Wake County is on the cusp of a fourth consecutive property tax increase. As The News & Observer has reported, with annual property tax increases going back to 2014, Wake County has increased school budgets by $100 million, and this $30 million increase will push county per-pupil spending to all-time highs, even adjusted for inflation.

School officials are saying it’s not even close to what they need, that they’re on a “subsistence budget.”

There are other big-budget wants in the nearly 3 percent increase proposed for this year, including (rather ironically) “affordable housing,” but suffice it to say, these budgetary tensions aren’t going away any time soon. It would be a fool’s hope for some semblance of concern for Wake County taxpayers from county commissioners as long as they are secure in the expectation that they will maintain a liberal/left supermajority.

All that being the case, I was gobsmacked when I read in WRAL that the incentives package to bring Apple to North Carolina “includes 30 years of property tax abatements from Wake County.”

They’re trying to raise property taxes on county residents for the fourth year running — but they want to give Apple 30 years of property tax abatements?
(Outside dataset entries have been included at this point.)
Values estimated by a neural network for possibly hypothetical materials.

Crystal	Symmetry	Method	Valence-band separation E_v1 − E_v2 [eV]
GaIF	C2/m	ML-r2SCAN+rVV10	0.661
Y₂Ba₃S₆	C2/m, #12	ML-r2SCAN+rVV10	0.067
FrPaAs2	R-3m	ML-DFT (r2SCAN)	0.061
BaRhWIO₉	P3̄1c, #163	ML-DFT (r2SCAN)	0.002
CdIn₂Se₂S₂	C2, #5	ML-r2SCAN+rVV10	0.063
WSb₂O₆	P1̄, #2	ML-DFT (r2SCAN)	0.246
FrK₄Rb₄Hg₂I₁₃	R3̄, #148	ML-r2SCAN+rVV10	0.002
Rb4CaSe3	P4/ncc	ML-r2SCAN+rVV10	0.001
AlScV₂O₈	P3̄m1, #164	ML-DFT (r2SCAN)	0.138
C₈H₁₄CdO₁₂	P1̄, #2	ML-r2SCAN+rVV10	0.100
Ra₃PbHf₂O₉	P3̄m1, #164	ML-DFT (r2SCAN)	0.000
La₃AlCrS₇	P6₃, #173	ML-DFT (r2SCAN)	0.091
Rb₂ZnPH	P2₁/m, #11	ML-r2SCAN+rVV10	0.013
K₂U₂CrO₁₀	P2₁/c, #14	ML-DFT (r2SCAN)	0.003
Y₂NBr₂Cl	C2/m, #12	ML-r2SCAN+rVV10	0.310
PbTbCuSe₃	Pnma, #62	ML-DFT (r2SCAN)	0.001
C₁₁H₁₄N₄	P1̄, #2	ML-r2SCAN+rVV10	0.035
CaSnF₄	P4/nmm, #129	ML-r2SCAN+rVV10	0.090
MoTeO6	P21/c	ML-DFT (r2SCAN)	0.000
NH₄PO₂N₂H₄	P2₁/c, #14	ML-r2SCAN+rVV10	0.001
Cs₆SnCl₈	R3̄, #148	ML-r2SCAN+rVV10	1.220
Zn2NCl	Pna21	ML-DFT (r2SCAN)	0.000
HgPSeS₂	Cmcm, #63	ML-r2SCAN+rVV10	0.055
NaBaNdSi3O9	P212121	ML-DFT (r2SCAN)	0.000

A fitted model's guesses for real and hypothetical materials

## monoclinic Tl₂Si₂O₇(113) (C2/m)
ML-r²SCAN results
E_surf: 0.9 J/m²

Thirty years? Thirty? That’s a full mortgage term for most people!

Why? Get a load of this:

They want 30 years of stability,” one source said.

Apple wants “30 years of stability”? So do the rest of us! At this point, three years of property tax stability would give Wake County residents a little breathing room.

And is Wake County a stagnant backwater in such dire need of some employer, any employer, that it maybe should consider such an enormous concession, regardless of how frequently they’ve hit up residents for more and more taxes? Absolutely not. It’s one of the fastest growing counties in the United States.

Wake County residents I’m sure will be happy to make room for Apple, but they shouldn’t have to cover Apple’s property taxes as their own taxes keep rising, let alone do so for three whole decades. Wake County’s leaders should tell Apple come on in, but you can worry about stability like the rest of county property owners.